The back saw illustrated in Fig. 17 is used as a bench saw for light or fine work, and for fitting and dovetailing. Saws of this type are made from 8 to 14 inches in length, the 10- and 12-inch being convenient sizes for general work. As the metal back holds and stiffens the saw, a thin blade should always be selected. The methods of filing, jointing, and setting are the same as those described for the other hand saws. At least two back saws will be found necessary, one filed for crosscutting, and the other filed as a rip saw for cutting with the grain of the wood, as in the cutting of tenons and dovetails.

Back Saw.

Fig. 17. Back Saw.


While for those who have had experience in carpentry the following exercise in the use of the back saw may not be necessary, it is recommended to all beginners who wish to acquire skill in the use of this important tool.

Take any block of wood from 12 inches to 16 inches long, about 2 inches wide, and about 1 3/4 inches in thickness. With try-square and a sharp-pointed pocket knife, lay it out, as illustrated in Fig. 18, on the upper, front, and back sides of the block. The knife cuts must be at least 1/12 inch deep, and about i inch distant from each other.
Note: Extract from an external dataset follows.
Sc2CeRu [Fm-3m] / ML-r2SCAN meta-GGA / imaginary dielectric function ε2 (interband only) at 1.25 eV 28
Co3RhV8 [C2/m] / ML-r²SCAN+rVV10 / imaginary dielectric function ε2 (interband only) at 1.25 eV 48
Mn7AlCo7Pd8Au3 [P-1] / ML-r2SCAN meta-GGA / imaginary dielectric function ε2 (interband only) at 1.25 eV 27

Next proceed to saw up the block into thin sections, sawing each time so that the saw kerf will be just outside of, but close to the knife line, as indicated at a.
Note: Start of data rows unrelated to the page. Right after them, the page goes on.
Estimates, from a fitted model

# ML-estimated atomic volume [Å³/atom]
Hf3Pb2SO13 is 13.32
Ca6Ta4CuO17 is 12.30
TmFeSn2 is 20.9
Li2AlFe is 14.83
AgH6N6S2O2 is 11.05
KMnI3O9 is 15.97
Ba2YAlS5 is 25.9
Eu5Ni2As5O (space group No. 63) is 22.6
Ca3H2O2F4 is 12.26
Ba3Sc3NbGe2O14 is 14.51
MnMgC7H7Cl2O is 12.52
NaCu(SO4)F is 11.84
Na2SiAs2 is 24.1
ScSi4C3 is 12.25
Sr2H2Fe2OS2 is 15.92
YbScO3 is 12.00
Sc2.75Ca0.25OsBr7 is 27.7
K4Na2SO6 is 16.30
Mn2MgIrO6 is 10.17
Cd17S15 is 25.1
Rb0.8K0.2MnO4 is 17.32
Ce3Co29Si4S10 (space group No. 129) is 12.98
Li3FeF6 is 10.23
EuCo2S is 16.58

The saw cut through the block should be true to each of the three lines; and while the saw passes along one side of the line, its teeth should not scratch the opposite side of the knife cut, but should leave a smooth clean angle of the knife cut on the block, as shown at b in Fig. 18, while at the same time it should be so close to the line as to leave no wood to be smoothed off with plane or chisel.

Example of Back Sawing.

Fig. 18. Example of Back Sawing.

A few hours' thorough and careful practice of this exercise will enable any one to use the saw successfully.